Watch for: Replication slot babysitting, schema changes, and keeping the consumer caught up.
Latency: Seconds, if you want it.

Both are fine

Neither is the "right" answer. Pick the one that matches the source. For a SaaS API with a sane updated_at, polling is less moving parts. For your own transactional database where you care about deletes and sub-minute freshness, CDC earns the extra moving parts. Most real deployments use both — polling for vendors, CDC for systems of record.

DefaultPolling with updated_at

WhenCDC (Debezium / DMS / native)

How it works — connector queries WHERE updated_at > last_cursor on a schedule; new rows land in raw.

How it works — log-based: tail the source DB’s WAL/binlog and stream every change, deletes included.

Lower operational cost. One cron job, one cursor. Easy to reason about, easy to backfill.

Higher operational cost. Streaming infra, ordering guarantees, replay strategy. Earns its weight when you need it.

Pick when: SaaS API, modest freshness needs (5–30 min), no hard requirement to track deletes.

Pick when: Your own transactional database, sub-minute freshness, deletes matter (refunds, soft deletes, GDPR).

Artifact connectors/klaviyo/extract.py ~25 lines · Python 3.11

from time import sleep
from random import uniform
import httpx

BASE = "https://a.klaviyo.com/api"
RATE_LIMIT_RPS = 10  # Klaviyo's published cap; halve for prod headroom.

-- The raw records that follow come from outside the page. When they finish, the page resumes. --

DFT results

With GGA-PBEsol, we obtain for Ti3Se4 (P63/m) a lattice constant a of 9.792 Å and a lattice constant c of 3.497 Å.

Calculations on Ru substituting for Fe in FePd (R-3m) (1 in 16) with GGA-PBE (remark: doubtful) yield a net spin moment of the cell of 49.92 μB.

Calculations on a neutral He interstitial in Sc4Ir7Si6 (Im-3m) (34-atom cell) with GGA-PBEsol yield a density of states within about 0.4 eV of the Fermi level of 0.409 states/eV per atom.

With GGA-PBEsol, we obtain for Ta3Nb4VC5N3 (Cm) a density of states within about 0.4 eV of the Fermi level of 0.583 states/eV per atom and an energy of mixing from Ta3Nb4VN8 and Ta3Nb4VC8 in the Cm structure of -19.42 meV/atom.

Calculations on neutral interstitial oxygen in HfTiSi4 (P-1) (36-atom cell, from the pure elements) with MACE-MPA-0 (machine-learned potential) yield a formation energy of -1.36 eV.

Calculations on a (010)-oriented BiSb3Se3Te3 surface (Cm) (8.3 Å film) with PBE+D3(BJ) (remark: doubtful: it includes the strain energy of another functional's geometry) yield a surface energy of 0.60 J/m2.

With GGA-PBE, we obtain for the neutral silicon vacancy (site 3 of 5) in W3GeSi5 (Cm) (27-atom cell, from the pure elements) a formation energy of 2.40 eV.

With vdW-DF-cx, we obtain for titanium oxybromide (Pmmn) a calculated band gap of 0.00 eV. In the lab, it shows a band gap of 2.0 eV (single crystal, transmittance edge).

With optB86b-vdW, we obtain for a neutral As vacancy in ZrCuSiAs (P4/nmm) (32-atom cell) a density of states within about 0.4 eV of the Fermi level of 0.236 states/eV per atom.

With revTPSS, we obtain for FeNi3O4 (Pm-3m) (remark: not the ground state; doubtful) a density of states within about 0.4 eV of the Fermi level of 0.587 states/eV per atom and a spin polarisation near the Fermi level of -87.50 %.

With PET-OMAD-S (machine-learned potential), we obtain for a (101)-oriented bismuth oxyselenide surface (I4/mmm) (11.1 Å film) a surface energy of 0.52 J/m2.

With GGA-PBEsol, we obtain for a (010)-oriented TiHf2NbC4 surface (C2/m) (6.4 Å film) a density of states within about 0.2 eV of the Fermi level of 0.398 states/eV per atom.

Computed values

LiVSe₃ (Cm)
functional: r2SCAN
hole effective mass m_h* harmonically averaged over directions: 1.320 m0

Na₂ThAs₂ (P-3m1)
functional: HSE06
remark: without LO-TO splitting
top zone-centre optical mode: 198 cm^-1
{"compound": "Sn2Pd3Ni3", "space_group": "Pmm2", "method": "GGA-PBEsol", "formation energy [eV per atom]": -0.31}
{"compound": "LiMg14Ti", "space_group": "Amm2", "method": "SevenNet-0 (machine-learned potential)", "formation energy [eV per atom]": 0.05}
{"compound": "MgHfInC", "space_group": "P-6m2", "method": "r²SCAN", "formation energy [eV per atom]": -0.42}
{"compound": "AgRbF3", "space_group": "I4/mcm", "method": "GGA-PBE", "formation energy [eV per atom]": -1.88}
{"compound": "Mn3Cu3GaO8", "space_group": "C2/m", "method": "PBE+U", "formation energy [eV per atom]": -1.42}
{"compound": "cubic SrSnO3", "space_group": "Pm-3m", "method": "GGA-PBE", "formation energy [eV per atom]": -2.15}
{"compound": "beta-Ge3N4", "space_group": "P6_3/m", "method": "SevenNet-0+D3(BJ) (machine-learned potential)", "formation energy [eV per atom]": -0.21, "experiment": "Ge3N4 (phase not stated): formation enthalpy -15.7 kcal/mol (298 K)"}
{"compound": "CdZn4O5", "space_group": "Cm", "method": "GGA-PBEsol", "formation energy [eV per atom]": -1.38}
{"compound": "Co8WTa2Ti", "space_group": "P3m1", "method": "GGA-PBEsol", "formation energy [eV per atom]": -0.22}
{"compound": "Mo3Nb2Hf3N8", "space_group": "Pm", "method": "rVV10", "remark": "doubtful: it includes the strain energy of another functional's geometry", "formation energy [eV per atom]": -0.92}
{"compound": "SnCs2Br3I3", "space_group": "R3m", "method": "GGA-PBEsol", "formation energy [eV per atom]": -1.27}
{"compound": "HfNb3N4", "space_group": "P-6m2", "method": "GGA-PBEsol", "formation energy [eV per atom]": -1.50}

DFT results

Ti3Pt on O-terminated diamond(111); r2SCAN with HSE06 band edges (remark: this method failed its lab check); electron barrier 3.31 eV; hole barrier 1.99 eV
NiSi₂ (110) deposited on Ca₂Nb₂O₇ (110); r2SCAN+rVV10 with HSE06 band edges (remark: this method failed a lab check: a barrier's change between two metals on one substrate); electron barrier 0.74 eV; hole barrier 2.18 eV
ScPd on SiGe(110); r2SCAN with HSE06 band edges (remark: this method failed its lab check); electron barrier 0.57 eV; hole barrier 0.47 eV
ErGa3 on 6H-SiC(000-1); r2SCAN with HSE06 band edges (remark: this method failed its lab check; 4f levels left out); electron barrier 1.86 eV; hole barrier 1.05 eV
Ba2Ni2Sn2N [C2/m]
functional: r²SCAN
remark: metallic, and in good metals electrons carry most of the heat
Pugh's ductility index (B/G): 2.11
longitudinal sound velocity: 3.52 km s⁻¹
transverse speed of sound: 1.90 km s⁻¹
Debye-averaged speed of sound: 2.12 km s⁻¹
characteristic Debye temperature Θ: 217 K
glass limit of κ_lat: 0.48 W m-1 K-1

PbRuTeO6 [P312, #149]
functional: r²SCAN
volume per atom: 14.3 A^3/atom

TmY2N3 [P-3m1, #164]
functional: r²SCAN
electron effective mass m*: 0.22 m0

Cu2MgSiSe2S2 [C2, #5]
functional: r²SCAN
Pugh's ductility index (B/G): 2.53
longitudinal sound velocity: 5.21 km s⁻¹
transverse speed of sound: 2.65 km s⁻¹
Debye-averaged speed of sound: 2.97 km s⁻¹
characteristic Debye temperature Θ: 325 K
glass limit of κ_lat: 0.79 W m-1 K-1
Computed values

We ran r²SCAN+rVV10 on SrLi2I4 in Cmmm, no. 65 and found that its G-modulus is 10 GPa and its elastic modulus (E) is 24 GPa.

We ran r2SCAN meta-GGA on Hf7Zr8OsO32 in P1 and found that its G-modulus is 103 GPa and its elastic modulus (E) is 262 GPa.

We ran r2SCAN meta-GGA on Fe13Tc3 in Amm2, no. 38 and found that its G-modulus is 79 GPa and its elastic modulus (E) is 209 GPa.

We ran r²SCAN+rVV10 on Sn5Te6 in C2/m, no. 12 and found that its G-modulus is 17 GPa and its elastic modulus (E) is 45 GPa.

We ran r2SCAN meta-GGA on CuNdO2 in R-3m, no. 166 and found that its G-modulus is 29 GPa and its elastic modulus (E) is 80 GPa.

We ran r²SCAN+U on calcium manganese pyrophosphate in P-1, no. 2 and found that its G-modulus is 40 GPa and its elastic modulus (E) is 100 GPa.

When Ba2VO(PO4)2 in C2/c is calculated with r²SCAN+U, the G-modulus is 31 GPa and the elastic modulus (E) is 79 GPa.

We ran r2SCAN meta-GGA on K2NiF4-type FeSr2O4 and found that its G-modulus is 71 GPa and its elastic modulus (E) is 179 GPa.

When dipotassium sodium hexafluoroaluminate in Fm-3m, no. 225 is calculated with r2SCAN meta-GGA, the G-modulus is 34 GPa and the elastic modulus (E) is 84 GPa.

We ran r2SCAN meta-GGA on InLi2 in Cmcm, no. 63 and found that its G-modulus is 23 GPa and its elastic modulus (E) is 56 GPa.

As measured, Ta2N (P63/mmc) has a Young's modulus of 400 GPa (film, vacuum annealed at 600 C, on sapphire, nanoindentation). We ran r²SCAN+rVV10 on Ta2N in P-31m and found that its G-modulus is 165 GPa and its elastic modulus (E) is 421 GPa.

We ran r2SCAN meta-GGA on La6TeO12 in R-3 and found that its G-modulus is 54 GPa and its elastic modulus (E) is 143 GPa.

We ran r²SCAN+rVV10 on Mg2Ca6O in Fm-3m, no. 225 and found that its G-modulus is 15 GPa and its elastic modulus (E) is 38 GPa.

When Al4Y2Ba6O15 (phase not stated) is measured, the shear modulus is 52.9 GPa (ceramic) and the Young's modulus is 132.7 GPa (ceramic). When Al4Y2Ba6O15 in P2/c, no. 13 is calculated with r2SCAN meta-GGA, the G-modulus is 59 GPa and the elastic modulus (E) is 150 GPa.

We ran r2SCAN meta-GGA on Rh6MgSiAs3 in P-6m2, no. 187 and found that its G-modulus is 66 GPa and its elastic modulus (E) is 179 GPa.

When Zn3Pd in I4/mmm, no. 139 is calculated with r2SCAN meta-GGA, the G-modulus is 41 GPa and the elastic modulus (E) is 111 GPa.

When SrCuO2 in Cmcm is calculated with r²SCAN+U, the G-modulus is 48 GPa and the elastic modulus (E) is 125 GPa.

We ran r²SCAN+rVV10 on zinc hexafluorostannate in R-3, no. 148 and found that its G-modulus is 30 GPa and its elastic modulus (E) is 71 GPa.

We ran DFT (PBEsol) on ErNiIn in P-62m and found that its G-modulus is 35 GPa and its elastic modulus (E) is 93 GPa.

In the lab, CaCu3Ti4O12 (Im-3) shows a Young's modulus of 256 GPa (powder, instrumented indentation). When quadruple perovskite calcium copper titanate is calculated with r2SCAN meta-GGA, the G-modulus is 123 GPa and the elastic modulus (E) is 312 GPa.

We ran r²SCAN+rVV10 on AlCd2AgTe4 in I-4, no. 82 and found that its G-modulus is 15 GPa and its elastic modulus (E) is 40 GPa.

We ran r²SCAN+U on Fe2GeO4 in Fd-3m and found that its G-modulus is 65 GPa and its elastic modulus (E) is 174 GPa.

We ran r²SCAN+rVV10 on Cs2ZnTe2 in Ibam and found that its G-modulus is 5 GPa and its elastic modulus (E) is 13 GPa.

When Zn3Cu2Sr in P6/mmm, no. 191 is calculated with r2SCAN meta-GGA, the G-modulus is 29 GPa and the elastic modulus (E) is 78 GPa.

[r2SCAN molecular dynamics] bare (100) face of Ge with tilted dimers in p(2×2) periodicity, recoil ejection of Ge from the surface, kick along the outward normal to the Ge atom, which has 4 Ge-Ge bonds to the surface and lies 1.62 Å below the highest atom, 1.28 nm² cell at 0 K, one trajectory after a recoil of 9.06 eV: F_restoring on Ge at t = 102.8 fs = 1.45 eV/Å, F_restoring on Ge at t = 125.41 fs = 1.26 eV/Å, F_restoring on Ge at t = 152.13 fs = 0.92 eV/Å, F_restoring on Ge at t = 189.4 fs = 0.56 eV/Å, F_restoring on Ge at t = 237.26 fs = 0.29 eV/Å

DFT-r2SCAN run on Dy3Ni6Ga2 (Im-3m) finished: electrons per atom (filled shells, Ga 4p) = 2.5, band centre from the Fermi level (filled shells, Ga 4p) = -3.31 eV
r2SCAN+rVV10 run on Sc(NO3)2(OH)·3H2O (P-1) finished: elastic constant (C11) = 55.6 GPa, elastic constant (C12) = 15.5 GPa, elastic constant (C13) = 24.7 GPa, elastic constant (C22) = 23.9 GPa, elastic constant (C23) = 15.8 GPa, elastic constant (C33) = 49.2 GPa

According to r²SCAN, a single cobalt impurity atom in Hf₃SiC (Cmcm) has a heat of solution of Co of 0.64 eV, a heat of solution of Co at saturation of 1.20 eV and a change of volume by one atom of Co of -0.4 Å³.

Calculated properties

Compound	Space group	Case	Method	Remark	Result	measured
Ta5Mo4	I4/mmm	(110) surface, 20.4 Å film	mBEEF	doubtful: it includes the strain energy of another functional's geometry	surface energy 2.68 J/m2	-
tetragonal Ge₁₁Si	P-4m2, #115	neutral Ge vacancy (site 5 of 6), 48-atom host supercell	DFT-r2SCAN	-	mean outward shift of the defect site's first shell of neighbours -0.270 Å; largest shift of a host atom 0.289 Å	-
orthorhombic MgIrP	Pnma, #62	Mg-site Al, sublattice concentration 1/8	rMS-RPBEl	-	density of states within about 0.4 eV of the Fermi level 0.323 states/eV per atom	-
rhombohedral CaPd₄Ga₂Al(10-10) slab	R-3m, #166	3.7-Å-thick slab	DFT-PBEsol	doubtful	density of states within about 0.2 eV of the Fermi level 0.389 states/eV per atom	-
rhombohedral LaBiAl₂O₆	R32, #155	Bi-site Pb, sublattice concentration 1/4	PET-OMat-S (machine-learned potential)	-	substitution energy 0.43 eV	-
triclinic ordered RbTe₀.₅Se₀.₅S₂	P1, #1	-	optB88-vdW	doubtful	hole mass (harmonic mean over directions) 1.107 m_e	-
orthorhombic AgInSe₂	-	-	DFT-HSE06	-	volume 28.3 Å³/atom	AgInSe2 (I-42d): volume = 27.00 Å³/atom (diffraction)
HfTi2Pt4Sb4	I-42m	Zr substituting for Ti, 1 in 8	DFT-r2SCAN	-	lattice constant a 6.281 Å; lattice constant c 12.30 Å; mean distance from the doped site to its 4 nearest neighbours 2.712 Å; change in volume per atom 0.711 %	-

Computed values

crystal, space group, system, method, remark, formation energy [eV atom⁻¹], experimental value
Sn4GeSeTe4, R3m, -, r2SCAN, -, -0.23, -
orthorhombic GeSe, -, -, PBEsol, doubtful: it includes the strain energy of another functional's geometry, -0.23, "formation enthalpy = -50.3 kJ/mol, or -0.261 eV/atom (298.15 K, fluorine combustion calorimetry)"
NbTaLu6O14, C2/m, -, MACE-MPA-0 (machine-learned potential), -, -3.54, -
Au3InO2, R-3m, -, PBEsol, doubtful, -0.14, -
SiCO4, C2221, -, PBE, -, -1.80, -
Hg4Cd4Te7Se, P3m1, -, MACE-MPA-0 (machine-learned potential), -, -0.35, -
TiZrHfS6, R3, "isolated sheet, 1 layer", PET-MAD-S 1.6+D3(BJ) (machine-learned potential), -, -1.70, -
MoCrN2, P3m1, -, vdW-DF, doubtful, -0.63, -
ZrTaSnS6, Cm, -, PBE+D3(BJ), -, -1.07, -
AuCoAs2S2, P21, -, PBE, -, -0.17, -
layered alpha-AlLiO2, -, -, rSCAN, doubtful: it includes the strain energy of another functional's geometry, -3.04, "AlLiO2 (P41212): formation enthalpy = -1190 kJ/mol, or -3.08 eV/atom (298 K, Kubaschewski's thermochemical tables)"
Ga6ZnAgHf4, C2/m, -, PBEsol, -, -0.39, -
CoRuV2Si2, Pmn21, -, MACE-MPA-0 (machine-learned potential), -, -0.53, -
ZrSeTe, P-3m1, "sheet, 1 layer", LDA, -, -1.10, -
GaB3P4, P-43m, -, SevenNet-0 (machine-learned potential), -, -0.28, -
CdInAlS4, R3m, "sheet, 1 layer", r2SCAN+D3(BJ), doubtful: it includes the strain energy of another functional's geometry, -0.91, -
SiP, -, isolated sheet, LDA, -, -0.11, -
Sb2SeTe2, R3m, -, LDA, doubtful: it includes the strain energy of another functional's geometry, -0.15, -
Sn2AlAu, P-3m1, -, MACE-MPA-0 (machine-learned potential), -, -0.11, -
Co2PtSi6, Immm, -, r2SCAN, -, -0.44, -
SnRbCsI6, F-43m, -, PBEsol+D3(BJ), -, -1.60, -
HfTa2C3, P-3m1, -, LDA, doubtful: it includes the strain energy of another functional's geometry, -0.82, -
Al3ScY2La2O12, P-4, -, PBE, doubtful: it includes the strain energy of another functional's geometry, -3.27, -
TaNbN2, P-6, -, PBE, -, -1.18, -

def fetch_paginated(endpoint: str, since: str, *, max_retries: int = 5):
    """Pull every record updated since `since`. Retries with jitter on 429/5xx."""
    url, attempt = f"{BASE}/{endpoint}?filter=greater-than(updated,{since})", 0
    while url:
        try:
            r = httpx.get(url, headers=AUTH, timeout=30)
            r.raise_for_status()
            yield from r.json()["data"]
            url = r.json().get("links", {}).get("next")
            sleep(1 / RATE_LIMIT_RPS)
        except httpx.HTTPStatusError as e:
            if e.response.status_code in (429, 502, 503, 504) and attempt < max_retries:
                attempt += 1
                sleep((2 ** attempt) + uniform(0, 1))   # exponential + jitter
                continue
            raise

Load-bearingThe + uniform(0, 1) jitter is non-negotiable. Without it, every connector retries at the same instant after a 429 storm and the API rate-limits you twice as long.